I am trying to use the thrust::copy_if function on mapped memory. However, as I get a runtime error and I am not being able to find it, before spending a lot of time in debugging, I would like to have a confirmation of the fact that it is effectively allowed to pass a pointer to a mapped memory location to the thrust::device_ptr wrapper.

Here is an example of what I mean:

int size=1024;

int* v_locked;
int* v_device;
int* stencil_device;

device_ptr<int> v_wrapper;
device_ptr<int> v_wrapper_end;
device_ptr<int> stencil_wrapper;

cudaHostAlloc((void**)&v_locked, size*sizeof(int), cudaHostAllocMapped));
cudaHostGetDevicePointer(&v_device, &v_locked, 0);

cudaMalloc((void**)&stencil_device, size*sizeof(int));
/* 
kernel assigning stencil_device elements ...
*/

v_wrapper = device_pointer_cast(v_device);
stencil_wrapper = device_pointer_cast(stencil_device);

v_wrapper_end = copy_if(make_counting_iterator<int>(0), make_counting_iterator<int>(size), stencil_wrapper, v_wrapper, _1 == 1);

Is this a correct usage of mapped memory with thrust library?

Thank you.


Solution

  • Yes, it is possible.

    I believe there were several problems with your code.
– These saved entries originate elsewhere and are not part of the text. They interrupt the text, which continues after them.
DFT results

Task: estimate the r2SCAN with HSE06 band edges result for substitutional S on the O site in C-type dysprosium sesquioxide (remark: further charges may be stable; 4f levels left out).
Answer: (+4/+2) CTL above the VBM 0.92 eV, (+4/+2) CTL below the CBM 4.57 eV, (+2/0) CTL above the VBM 1.65 eV, (+2/0) CTL below the CBM 3.83 eV, (0/-1) CTL above the VBM 5.15 eV and (0/-1) CTL below the CBM 0.33 eV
Simulation summary

When Zr-site Mn (MnZr) in WC-type zirconium monotelluride (1 in every 18 substituted) is calculated with BLYP (remark: doubtful: it includes the strain energy of another functional's geometry), the ΔE_sub is 1.91 eV.
We ran EAM (force field) on Fe2Ti5Ta in P-4m2, No. 115 and found that its bulk modulus is 135 GPa.
When Br-site Se (SeBr) in ZrIBr2 in Cmcm, No. 63 (1 in every 16 substituted) is calculated with r²SCAN+D3(BJ), the ΔE_sub is 0.24 eV.
When S substituting for I in MgH4O2I2 in C2/m (1 in 6) is calculated with BEEF-vdW, the total magnetic moment per cell is 1 μ_B and the largest on-site spin moment is 0.527 μ_B.
We ran DFT-HSE06 on Si-site Ni (NiSi) (site 4 of 6) in Co3Ru5Ge2Si6 in P4mm, No. 99 (with 16.7% nickel) and found that its electronic density of states near the Fermi level (within about 0.4 eV) is 0.181 states/eV per atom, its spin polarization around the Fermi energy is 8.33 % and its largest on-site spin moment is 1.913 μ_B.
We ran DFT-HSE06 on Bi6As2SbS11 in Cm, No. 8 (pair arrangement: intermediate) and found that its calculated widest DOS gap near the Fermi level EF is 1.038 eV and its calculated electronic gap between occupied and empty levels is 1.038 eV.
When Mg-site Bi (BiMg) in Zn2MgSe2Te in Imm2, No. 44 (1 in every 5 substituted) is calculated with r²SCAN+rVV10 (remark: doubtful), the calculated widest DOS gap near the Fermi level EF is 0.850 eV.
We ran DFT-r2SCAN on a neutral Sr vacancy defect (VSr) in AlTiSr2O6 in Fm-3m, No. 225 (40-atom supercell, referenced to the pure elements) and found that its energy of formation is 10.04 eV.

DFT results

* LaMnSbO6 [P312], neutral O interstitial, 27-atom cell: HSE06 computed widest band gap in the vicinity of the Fermi level 3.496 eV, computed HOMO-LUMO energy gap ΔE_HL 3.496 eV, cell spin magnetic moment 9 μ_B, maximum local spin moment 2.735 μ_B
* ordered PbS₀.₃₇₅Se₀.₁₂₅Te₀.₅ [R3̄m], Cd atom occupying a Pb lattice site (next to 2 S, 1 Se and 3 Te), 1 in 16: HSE06 computed widest band gap in the vicinity of the Fermi level 1.005 eV, computed HOMO-LUMO energy gap ΔE_HL 1.005 eV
10H-zinc sulfide (space group No. 186), (0001) biaxial strain, ε∥ = -2.4%, ε⊥ = 0
functional: GGA-PBEsol
remark: without LO-TO splitting
top optical phonon: 359 cm-1
experiment: unstrained ZnS (F-43m): highest zone-centre phonon = 278 cm⁻¹ (at 16 K, by Raman scattering)

Y4HfZrZn6 (space group No. 12)
functional: r²SCAN
remark: without LO-TO splitting
top optical phonon: 188 cm-1

Hf2Nb2CN3 (space group No. 47)
functional: r²SCAN
volume: 11 Å³/atom

MoAl2 (space group No. 65), in the unit cell of TaAl2
functional: SevenNet-l3i5 (machine-learned potential)
remark: without LO-TO splitting
top optical phonon: 345 cm-1

ZnSc4Zr (space group No. 123)
functional: rMS-RPBEl
energy of formation: -0.1 eV/atom

AlB4N5 (space group No. 82)
functional: vdW-DF2
remark: doubtful: it includes the strain energy of another functional's geometry
energy of formation: -1.3 eV/atom

Al5AsSb4 (space group No. 8)
functional: r²SCAN
hole mass (harmonic mean over directions): 0.224 m_e

MgPd3Co2 (space group No. 164)
functional: HSE06
remark: doubtful: the cell is unstable against strain in DFT
elastic constant C44: 49.53 GPa
Poisson's ratio (Hill average): 0.307
longitudinal speed of sound in a polycrystal: 4.915 km/s
transverse speed of sound in a polycrystal: 2.592 km/s
elastic Debye temperature: 354.3 K

ZnCdTe2 (space group Pmc21)
functional: LDA
energy of formation: -0.4 eV/atom

Tl2H2I3Br (space group No. 42)
functional: HSE06
lowest optical phonon at the zone centre (negative if imaginary): 11.97 cm⁻¹

SrCa2Zn (space group No. 123)
functional: r2SCAN+rVV10
energy of formation: -0.1 eV/atom

CaCd2As2 (space group No. 164)
functional: LDA
lowest optical phonon at the zone centre (negative if imaginary): 63.48 cm⁻¹

Cd2Mg4S5Se (space group No. 160)
functional: GGA-PBEsol
elastic Debye temperature: 267.7 K

RbKBi2F8 (space group C2/m)
functional: r²SCAN
lowest optical phonon at the zone centre (negative if imaginary): 40.38 cm⁻¹
mean electronic relative permittivity: 2.563
long-wavelength refractive index (mean over directions): 1.601

Sr4CdCuP2As2 (space group No. 6)
functional: GGA-PBEsol
volume: 27 Å³/atom

Hf2TaSe3Te3 (space group P3m1), -4.5% biaxial strain in the (0001) plane
functional: optB88-vdW
remark: doubtful
density of states within about 0.2 eV of the Fermi level: 0.452 states/eV per atom

Ag2BrCl (space group No. 65), in the unit cell of Na2BrCl
functional: r²SCAN
static permittivity: 8

ZrAuCuSn (space group No. 47)
functional: LDA+SOC
density of states within about 0.2 eV of the Fermi level: 0.485 states/eV per atom
mean Fermi velocity: 4.886 10⁵ m/s

TaRh2Zn (space group No. 47)
functional: r²SCAN
density of states within about 0.2 eV of the Fermi level: 0.497 states/eV per atom
mean Fermi velocity: 4.839 10⁵ m/s
Drude plasma energy (mean over directions): 5.198 eV
resistivity times mean free path, ρλ (mean over directions): 10.44 10⁻¹⁶ Ω m²

Li3CoO4 (space group No. 65)
functional: LAK
remark: not the ground state; doubtful: it includes the strain energy of another functional's geometry
energy of formation: -1.7 eV/atom

CaCO3 (space group C2/m)
functional: SevenNet-0 (machine-learned potential)
volume: 12 Å³/atom
experiment: CaCO3 (R-3c): volume = 12.27 Å³/atom (diffraction)

Sc2TiCo3 (space group No. 10)
functional: vdW-DF
theoretical band gap: 0.0 eV

B2 iron monosilicide, under 9 GPa
functional: TM
density of states within about 0.2 eV of the Fermi level: 0.316 states/eV per atom
mean Fermi velocity: 1.782 10⁵ m/s

copper diselenide (space group No. 194)
functional: HSE06
volume: 21 Å³/atom
experiment: CuSe2 (Pnnm): volume = 19.43 Å³/atom (diffraction)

[mBJ] Pb2HfTiO6 (I4/m): calculated smallest direct gap = 3.086 eV
[PBE+U] KEuSb3 (Fddd): magnetic moment per atom = 0.0 Bohr magnetons per atom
Crystal, Case, Functional, Remark, ETS relative to the separated reactants [eV], Reaction barrier from the adsorbed state [eV], "Reaction energy to the adsorbed products, relative to the separated reactants [eV]", "Reaction energy to the fully separated products, referenced to the separated reactants [eV]"
amorphous SiO2 with 4.1 OH per nm², "reaction O-[C6H12BO2]* + MoCl5 → O-MoCl4* + [C6H12BO2]Cl at a full inhibitor layer of pinacolborane (bound by HBpin + H* → BC6H12O2* + H2; 2.8 per nm²), 1.45 nm² cell", r2SCAN+rVV10, not checked against measurements; one patch of a glass that a learned potential made; the reference layer relaxed to a lower form; the slab has a lower form, 1.46, 2.09, 0.72, 0.57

First-principles data

With HSE06 hybrid DFT, we obtain for a neutral Ge-on-Ga antisite (site 2 of 3) in Ba4Ga3Ge in Pmm2 (32-atom cell, from the pure elements) (remark: doubtful: it includes the strain energy of another functional's geometry) a defect formation energy of -0.5 eV.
Computed values

With r²SCAN, we obtain for Br_Se (site 1 of 2) in LaIr4Se8 (R-3m) (1 in 16) a substitution energy E_sub of -0.56 eV.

Simulation summary

Calculations on ordered Cd0.5Hg0.5S0.5Se0.5 (No. 160) (+0.8% uniaxial deformation along [0001]) with LDA yield an E(ε) − E(0) of 0.346 meV/atom and an applied uniaxial stress (σ > 0 for tension) of 0.532 GPa.
Calculations on ordered Ge0.25Si0.75C (No. 8) ([001]–[010] shear strain: +1.5%) with AM05 yield an E(ε) − E(0) of 1.388 meV/atom and a shear stress of 2.754 GPa.
Calculations on spinel tricobalt tetrasulfide (under biaxial strain of +1% in the (001) plane) with MACE-MPA-0 (machine-learned potential) yield an E(ε) − E(0) of 1.917 meV/atom and a mean in-plane normal stress in the tension-positive convention of 2.106 GPa.
Calculations on alpha-germanium selenide (No. 62) ((100) in-plane biaxial strain of +2%, no out-of-plane cell relaxation) with LDA yield an E(ε) − E(0) of 6.083 meV/atom and a mean in-plane normal stress in the tension-positive convention of 2.205 GPa.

    1. You don't appear to be doing any proper cuda error checking If you were, you would have detected that although your calls to cudaHostGetDevicePointer seem to compile correctly, they were not set up correctly.
    2. As mentioned above, your calls to cudaHostGetDevicePointer() were not set up correctly. The second pointer argument is passed as a single pointer (*), not double pointer (**). Refer to the documentation This call as written would throw a cuda runtime error which you can trap.
    3. Prior to your cudaHostAlloc calls, you should use the cudaSetDeviceFlags(cudaDeviceMapHost); call to enable this feature.

    Here is a sample code which seems to work correctly for me, and has the above problems fixed:

    $ cat t281.cu
    #include <iostream>
    #include <thrust/device_vector.h>
    #include <thrust/device_ptr.h>
    #include <thrust/copy.h>   
    
    #define cudaCheckErrors(msg) \
        do { \
            cudaError_t __err = cudaGetLastError(); \
            if (__err != cudaSuccess) { \
                fprintf(stderr, "Fatal error: %s (%s at %s:%d)\n", \
                    msg, cudaGetErrorString(__err), \
                    __FILE__, __LINE__); \
                fprintf(stderr, "*** FAILED - ABORTING\n"); \
                exit(1); \
            } \
        } while (0)
    
    template<typename T>
    struct is_one : thrust::unary_function<T, bool>
    {
        __host__ __device__
        bool operator()(const T &x)
        {
            return (x==1);
        }
    };
    
    int main(){
    
      int size=1024;
    
      int* v_locked;
      int* v_device;
      int* stencil_locked;
      int* stencil_device;
    
      cudaSetDeviceFlags(cudaDeviceMapHost);
      cudaCheckErrors("cudaSetDeviceFlags");
      cudaHostAlloc((void**)&v_locked, size*sizeof(int), cudaHostAllocMapped);
      cudaCheckErrors("cudaHostAlloc 1");
      cudaHostGetDevicePointer(&v_device, v_locked, 0);
      cudaCheckErrors("cudaHostGetDevicePointer 1");
      cudaHostAlloc((void**)&stencil_locked, size*sizeof(int), cudaHostAllocMapped);
      cudaCheckErrors("cudaHostAlloc 2");
      cudaHostGetDevicePointer(&stencil_device, stencil_locked, 0);
      cudaCheckErrors("cudaHostGetDevicePointer 2");
    
      for (int i = 0; i < size; i++){
        v_locked[i] = i;
        stencil_locked[i] = i%2;}
    
      thrust::device_ptr<int> v_wrapper = thrust::device_pointer_cast(v_device);
      thrust::device_ptr<int> stencil_wrapper = thrust::device_pointer_cast(stencil_device);
      thrust::device_ptr<int> v_wrapper_end = v_wrapper + size;
      thrust::device_vector<int> result(size);
      thrust::device_vector<int>::iterator result_end = copy_if(v_wrapper, v_wrapper_end, stencil_wrapper, result.begin(), is_one<int>());
      int result_size = result_end - result.begin();
      thrust::host_vector<int> h_result(result_size);
      thrust::copy_n(result.begin(), result_size, h_result.begin());
      thrust::copy_n(h_result.begin(), 10, std::ostream_iterator<int>(std::cout, " "));
      std::cout << std::endl;
      return 0;
    
    }
    $ nvcc -arch=sm_20 -o t281 t281.cu
    $ ./t281
    1 3 5 7 9 11 13 15 17 19
    $